§ **Your assignment**: Here is a block of records. Copy every line in it that includes "elastic".

Start of Data for this exercise

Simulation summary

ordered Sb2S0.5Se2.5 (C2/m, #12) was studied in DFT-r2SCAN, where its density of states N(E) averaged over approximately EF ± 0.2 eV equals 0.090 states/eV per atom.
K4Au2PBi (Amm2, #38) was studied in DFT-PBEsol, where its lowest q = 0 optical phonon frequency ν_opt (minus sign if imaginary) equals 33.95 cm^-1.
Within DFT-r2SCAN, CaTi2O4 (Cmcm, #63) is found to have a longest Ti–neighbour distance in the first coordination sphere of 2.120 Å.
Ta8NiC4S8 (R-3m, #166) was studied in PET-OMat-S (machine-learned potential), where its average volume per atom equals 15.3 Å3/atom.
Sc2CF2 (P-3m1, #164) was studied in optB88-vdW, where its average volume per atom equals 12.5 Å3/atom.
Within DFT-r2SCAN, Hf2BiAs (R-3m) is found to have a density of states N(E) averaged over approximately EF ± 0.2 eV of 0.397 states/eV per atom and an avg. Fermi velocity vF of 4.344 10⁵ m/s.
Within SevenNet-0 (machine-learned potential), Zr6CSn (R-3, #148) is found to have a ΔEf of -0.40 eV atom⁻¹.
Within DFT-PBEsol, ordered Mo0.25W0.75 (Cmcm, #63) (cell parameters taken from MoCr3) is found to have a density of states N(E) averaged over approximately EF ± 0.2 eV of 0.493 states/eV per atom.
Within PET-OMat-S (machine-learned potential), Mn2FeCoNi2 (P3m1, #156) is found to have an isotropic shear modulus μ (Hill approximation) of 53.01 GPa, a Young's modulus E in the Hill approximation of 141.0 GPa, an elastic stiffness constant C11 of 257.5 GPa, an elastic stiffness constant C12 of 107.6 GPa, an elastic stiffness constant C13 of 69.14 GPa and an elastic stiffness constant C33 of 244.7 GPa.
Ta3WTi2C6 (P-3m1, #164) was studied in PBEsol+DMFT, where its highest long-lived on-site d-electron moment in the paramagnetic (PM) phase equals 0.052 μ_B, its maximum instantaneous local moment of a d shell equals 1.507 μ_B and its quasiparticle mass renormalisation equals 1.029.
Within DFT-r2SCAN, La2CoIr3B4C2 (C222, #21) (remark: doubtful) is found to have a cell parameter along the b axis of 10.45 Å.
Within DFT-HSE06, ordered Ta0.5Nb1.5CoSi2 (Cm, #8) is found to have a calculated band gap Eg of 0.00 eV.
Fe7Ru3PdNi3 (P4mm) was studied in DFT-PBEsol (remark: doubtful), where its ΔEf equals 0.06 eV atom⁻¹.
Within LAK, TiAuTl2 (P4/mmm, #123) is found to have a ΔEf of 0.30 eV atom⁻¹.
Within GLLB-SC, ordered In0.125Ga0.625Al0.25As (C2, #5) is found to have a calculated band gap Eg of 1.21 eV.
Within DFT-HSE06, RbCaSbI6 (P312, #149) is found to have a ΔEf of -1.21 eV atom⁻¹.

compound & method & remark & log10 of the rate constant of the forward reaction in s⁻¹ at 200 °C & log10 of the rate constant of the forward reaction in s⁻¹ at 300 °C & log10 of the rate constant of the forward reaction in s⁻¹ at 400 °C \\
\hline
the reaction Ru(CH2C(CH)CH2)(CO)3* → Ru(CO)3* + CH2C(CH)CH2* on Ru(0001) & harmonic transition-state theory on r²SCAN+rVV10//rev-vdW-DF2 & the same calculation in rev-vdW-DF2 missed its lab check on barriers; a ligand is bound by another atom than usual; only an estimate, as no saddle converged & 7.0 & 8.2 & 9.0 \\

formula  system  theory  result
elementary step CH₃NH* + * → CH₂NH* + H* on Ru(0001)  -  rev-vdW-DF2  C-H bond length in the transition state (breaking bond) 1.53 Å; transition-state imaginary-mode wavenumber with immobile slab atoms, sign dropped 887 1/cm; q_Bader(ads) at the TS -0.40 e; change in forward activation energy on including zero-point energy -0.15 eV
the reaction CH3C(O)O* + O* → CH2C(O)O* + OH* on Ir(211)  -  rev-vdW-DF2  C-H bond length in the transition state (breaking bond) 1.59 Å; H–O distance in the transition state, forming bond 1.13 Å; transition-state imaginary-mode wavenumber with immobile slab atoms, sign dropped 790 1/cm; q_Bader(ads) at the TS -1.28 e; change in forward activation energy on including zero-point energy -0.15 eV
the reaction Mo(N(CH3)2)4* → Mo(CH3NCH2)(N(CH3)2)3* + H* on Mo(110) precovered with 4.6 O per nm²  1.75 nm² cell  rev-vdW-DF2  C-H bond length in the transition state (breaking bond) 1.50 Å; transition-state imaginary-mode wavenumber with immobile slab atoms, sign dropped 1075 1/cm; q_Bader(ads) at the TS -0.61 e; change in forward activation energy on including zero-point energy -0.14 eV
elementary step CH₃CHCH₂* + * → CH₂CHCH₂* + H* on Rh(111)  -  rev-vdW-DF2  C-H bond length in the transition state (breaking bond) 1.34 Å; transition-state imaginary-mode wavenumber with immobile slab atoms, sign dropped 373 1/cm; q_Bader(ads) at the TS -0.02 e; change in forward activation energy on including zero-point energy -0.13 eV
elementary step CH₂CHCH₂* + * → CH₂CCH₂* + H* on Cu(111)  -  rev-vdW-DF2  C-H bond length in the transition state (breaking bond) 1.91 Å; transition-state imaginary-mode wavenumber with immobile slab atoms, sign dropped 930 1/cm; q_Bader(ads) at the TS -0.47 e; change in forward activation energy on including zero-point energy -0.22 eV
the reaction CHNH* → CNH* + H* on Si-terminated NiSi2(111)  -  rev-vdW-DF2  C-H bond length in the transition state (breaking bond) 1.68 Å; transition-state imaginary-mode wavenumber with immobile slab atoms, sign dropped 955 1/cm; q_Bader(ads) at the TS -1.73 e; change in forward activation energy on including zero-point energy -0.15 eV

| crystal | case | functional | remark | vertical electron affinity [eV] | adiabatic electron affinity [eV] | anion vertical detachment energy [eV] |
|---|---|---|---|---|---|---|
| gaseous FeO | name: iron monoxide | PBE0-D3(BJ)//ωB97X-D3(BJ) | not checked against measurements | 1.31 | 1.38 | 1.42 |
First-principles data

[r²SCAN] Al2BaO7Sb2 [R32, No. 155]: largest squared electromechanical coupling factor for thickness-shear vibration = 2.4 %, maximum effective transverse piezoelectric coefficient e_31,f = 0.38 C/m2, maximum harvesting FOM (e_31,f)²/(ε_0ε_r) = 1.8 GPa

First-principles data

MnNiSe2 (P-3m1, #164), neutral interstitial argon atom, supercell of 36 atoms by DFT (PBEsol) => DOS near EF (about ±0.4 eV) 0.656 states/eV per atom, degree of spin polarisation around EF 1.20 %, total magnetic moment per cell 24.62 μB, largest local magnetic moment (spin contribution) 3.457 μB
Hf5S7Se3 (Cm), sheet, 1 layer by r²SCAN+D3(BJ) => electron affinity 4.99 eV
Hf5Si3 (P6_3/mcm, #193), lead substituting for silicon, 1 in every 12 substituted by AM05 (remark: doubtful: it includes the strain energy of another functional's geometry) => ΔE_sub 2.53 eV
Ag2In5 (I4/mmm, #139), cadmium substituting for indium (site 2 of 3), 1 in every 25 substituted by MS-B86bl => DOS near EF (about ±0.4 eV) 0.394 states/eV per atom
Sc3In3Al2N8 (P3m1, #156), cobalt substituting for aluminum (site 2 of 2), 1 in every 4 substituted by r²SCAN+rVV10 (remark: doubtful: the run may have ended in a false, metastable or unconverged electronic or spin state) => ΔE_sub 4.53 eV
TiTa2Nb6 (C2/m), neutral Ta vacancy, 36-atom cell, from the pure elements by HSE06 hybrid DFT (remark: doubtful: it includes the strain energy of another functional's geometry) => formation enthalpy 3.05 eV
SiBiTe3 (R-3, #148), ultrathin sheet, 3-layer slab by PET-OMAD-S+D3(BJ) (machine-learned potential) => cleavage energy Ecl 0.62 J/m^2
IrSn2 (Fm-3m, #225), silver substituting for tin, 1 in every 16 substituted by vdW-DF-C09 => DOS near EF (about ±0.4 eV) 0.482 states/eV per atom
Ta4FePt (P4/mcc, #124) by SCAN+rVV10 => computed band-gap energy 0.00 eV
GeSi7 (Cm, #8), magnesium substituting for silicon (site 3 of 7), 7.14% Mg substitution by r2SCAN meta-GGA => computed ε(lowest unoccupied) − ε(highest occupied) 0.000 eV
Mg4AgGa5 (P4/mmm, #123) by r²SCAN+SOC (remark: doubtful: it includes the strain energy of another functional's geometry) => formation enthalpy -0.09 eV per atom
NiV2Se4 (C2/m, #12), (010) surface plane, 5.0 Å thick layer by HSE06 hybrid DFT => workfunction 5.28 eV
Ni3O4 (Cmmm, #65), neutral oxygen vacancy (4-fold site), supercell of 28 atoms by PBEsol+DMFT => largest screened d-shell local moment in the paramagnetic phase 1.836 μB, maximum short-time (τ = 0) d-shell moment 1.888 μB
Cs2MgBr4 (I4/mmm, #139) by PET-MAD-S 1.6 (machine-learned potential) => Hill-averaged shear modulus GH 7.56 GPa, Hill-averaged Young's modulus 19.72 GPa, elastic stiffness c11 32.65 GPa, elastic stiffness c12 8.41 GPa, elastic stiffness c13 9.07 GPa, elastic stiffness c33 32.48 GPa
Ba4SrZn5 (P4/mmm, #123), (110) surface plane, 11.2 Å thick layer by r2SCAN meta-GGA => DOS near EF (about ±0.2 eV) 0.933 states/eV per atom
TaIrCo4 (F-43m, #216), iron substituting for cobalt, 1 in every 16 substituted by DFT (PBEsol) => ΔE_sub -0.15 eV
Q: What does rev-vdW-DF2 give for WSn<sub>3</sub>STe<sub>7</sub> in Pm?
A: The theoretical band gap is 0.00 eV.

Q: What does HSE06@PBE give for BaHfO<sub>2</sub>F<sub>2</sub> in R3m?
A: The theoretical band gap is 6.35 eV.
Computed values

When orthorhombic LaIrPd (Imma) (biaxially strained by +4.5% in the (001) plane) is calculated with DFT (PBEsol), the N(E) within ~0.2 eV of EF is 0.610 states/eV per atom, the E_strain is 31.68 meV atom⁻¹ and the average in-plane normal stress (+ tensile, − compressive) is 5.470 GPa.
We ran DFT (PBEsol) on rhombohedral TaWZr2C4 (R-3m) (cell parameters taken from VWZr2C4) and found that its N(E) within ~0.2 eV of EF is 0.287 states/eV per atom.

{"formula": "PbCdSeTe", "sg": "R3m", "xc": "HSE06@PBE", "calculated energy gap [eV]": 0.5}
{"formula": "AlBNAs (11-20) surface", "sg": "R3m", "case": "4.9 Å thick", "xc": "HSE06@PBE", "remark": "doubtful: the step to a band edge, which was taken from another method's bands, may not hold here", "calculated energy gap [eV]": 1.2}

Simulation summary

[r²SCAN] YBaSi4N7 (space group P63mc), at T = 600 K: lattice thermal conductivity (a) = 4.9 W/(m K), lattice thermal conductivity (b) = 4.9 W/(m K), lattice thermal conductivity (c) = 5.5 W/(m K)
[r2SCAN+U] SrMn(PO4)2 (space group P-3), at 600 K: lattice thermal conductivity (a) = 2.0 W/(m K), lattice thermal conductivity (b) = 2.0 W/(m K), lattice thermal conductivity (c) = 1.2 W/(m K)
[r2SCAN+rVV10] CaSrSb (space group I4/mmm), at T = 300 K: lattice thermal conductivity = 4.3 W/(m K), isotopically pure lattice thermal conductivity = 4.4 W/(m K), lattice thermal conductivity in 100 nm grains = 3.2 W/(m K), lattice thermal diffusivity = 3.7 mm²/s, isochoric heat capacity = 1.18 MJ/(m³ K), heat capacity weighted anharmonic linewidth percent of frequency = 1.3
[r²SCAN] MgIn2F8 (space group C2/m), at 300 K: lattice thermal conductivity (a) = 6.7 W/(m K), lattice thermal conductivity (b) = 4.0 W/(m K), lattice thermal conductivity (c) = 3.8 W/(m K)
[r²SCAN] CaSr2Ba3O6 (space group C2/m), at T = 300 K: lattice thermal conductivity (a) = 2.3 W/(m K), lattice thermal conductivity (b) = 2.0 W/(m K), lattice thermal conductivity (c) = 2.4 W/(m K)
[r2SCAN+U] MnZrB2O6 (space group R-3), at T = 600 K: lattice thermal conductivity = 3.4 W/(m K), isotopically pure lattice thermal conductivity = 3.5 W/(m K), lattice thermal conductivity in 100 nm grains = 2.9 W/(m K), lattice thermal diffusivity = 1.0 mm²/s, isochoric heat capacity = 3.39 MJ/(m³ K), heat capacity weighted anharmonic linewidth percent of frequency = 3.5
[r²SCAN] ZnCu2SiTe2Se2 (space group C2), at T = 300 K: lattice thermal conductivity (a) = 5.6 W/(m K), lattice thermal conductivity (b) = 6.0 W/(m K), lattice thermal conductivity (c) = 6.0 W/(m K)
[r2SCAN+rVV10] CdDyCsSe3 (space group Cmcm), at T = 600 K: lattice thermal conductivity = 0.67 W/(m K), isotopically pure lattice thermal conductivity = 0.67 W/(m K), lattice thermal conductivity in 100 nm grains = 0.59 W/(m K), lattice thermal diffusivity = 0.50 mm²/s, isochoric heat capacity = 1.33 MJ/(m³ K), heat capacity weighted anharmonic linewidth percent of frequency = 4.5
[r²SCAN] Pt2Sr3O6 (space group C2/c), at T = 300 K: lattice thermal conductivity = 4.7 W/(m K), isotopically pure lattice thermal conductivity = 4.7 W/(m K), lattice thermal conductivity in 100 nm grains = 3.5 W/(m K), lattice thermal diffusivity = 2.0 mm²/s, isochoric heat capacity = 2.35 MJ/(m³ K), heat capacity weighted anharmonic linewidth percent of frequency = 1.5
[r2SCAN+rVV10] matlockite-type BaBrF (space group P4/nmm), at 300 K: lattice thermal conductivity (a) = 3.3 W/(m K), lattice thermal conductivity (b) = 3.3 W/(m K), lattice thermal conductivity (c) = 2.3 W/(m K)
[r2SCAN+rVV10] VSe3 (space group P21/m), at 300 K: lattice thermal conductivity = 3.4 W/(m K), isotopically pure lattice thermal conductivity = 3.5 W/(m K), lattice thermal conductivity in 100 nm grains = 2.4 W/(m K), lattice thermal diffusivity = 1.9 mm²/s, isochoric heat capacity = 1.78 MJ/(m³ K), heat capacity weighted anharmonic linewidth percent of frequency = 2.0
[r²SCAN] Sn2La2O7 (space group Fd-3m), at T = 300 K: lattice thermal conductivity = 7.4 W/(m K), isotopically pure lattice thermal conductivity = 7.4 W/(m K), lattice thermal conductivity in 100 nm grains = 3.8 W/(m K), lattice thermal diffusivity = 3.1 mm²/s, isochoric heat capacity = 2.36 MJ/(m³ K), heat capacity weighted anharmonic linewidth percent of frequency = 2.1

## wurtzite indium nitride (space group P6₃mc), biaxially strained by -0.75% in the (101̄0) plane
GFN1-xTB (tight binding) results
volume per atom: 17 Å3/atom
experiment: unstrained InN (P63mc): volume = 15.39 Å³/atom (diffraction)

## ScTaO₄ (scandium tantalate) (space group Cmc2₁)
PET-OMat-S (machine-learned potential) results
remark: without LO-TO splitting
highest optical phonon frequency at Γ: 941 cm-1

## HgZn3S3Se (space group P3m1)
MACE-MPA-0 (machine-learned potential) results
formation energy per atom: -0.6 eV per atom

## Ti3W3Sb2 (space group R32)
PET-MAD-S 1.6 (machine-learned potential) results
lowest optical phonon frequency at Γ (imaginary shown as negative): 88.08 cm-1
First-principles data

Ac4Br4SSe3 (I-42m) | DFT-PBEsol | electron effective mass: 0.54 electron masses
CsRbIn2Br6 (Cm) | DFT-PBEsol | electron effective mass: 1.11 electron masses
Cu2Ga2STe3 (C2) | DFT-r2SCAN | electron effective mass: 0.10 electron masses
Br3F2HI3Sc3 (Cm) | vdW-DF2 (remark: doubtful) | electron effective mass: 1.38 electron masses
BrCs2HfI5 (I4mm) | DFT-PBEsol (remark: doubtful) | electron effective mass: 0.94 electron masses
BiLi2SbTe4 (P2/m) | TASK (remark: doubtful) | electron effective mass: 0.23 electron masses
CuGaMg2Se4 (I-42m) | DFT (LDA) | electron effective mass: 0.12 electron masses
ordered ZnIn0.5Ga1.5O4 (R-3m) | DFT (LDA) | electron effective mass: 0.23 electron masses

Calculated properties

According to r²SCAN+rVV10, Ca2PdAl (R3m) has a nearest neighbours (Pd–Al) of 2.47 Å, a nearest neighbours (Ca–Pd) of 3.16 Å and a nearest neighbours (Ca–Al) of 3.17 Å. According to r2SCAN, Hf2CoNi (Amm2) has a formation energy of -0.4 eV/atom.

End of Data for this exercise

§ **Solution for this problem**:
Within PET-OMat-S (machine-learned potential), Mn2FeCoNi2 (P3m1, #156) is found to have an isotropic shear modulus μ (Hill approximation) of 53.01 GPa, a Young's modulus E in the Hill approximation of 141.0 GPa, an elastic stiffness constant C11 of 257.5 GPa, an elastic stiffness constant C12 of 107.6 GPa, an elastic stiffness constant C13 of 69.14 GPa and an elastic stiffness constant C33 of 244.7 GPa.
Cs2MgBr4 (I4/mmm, #139) by PET-MAD-S 1.6 (machine-learned potential) => Hill-averaged shear modulus GH 7.56 GPa, Hill-averaged Young's modulus 19.72 GPa, elastic stiffness c11 32.65 GPa, elastic stiffness c12 8.41 GPa, elastic stiffness c13 9.07 GPa, elastic stiffness c33 32.48 GPa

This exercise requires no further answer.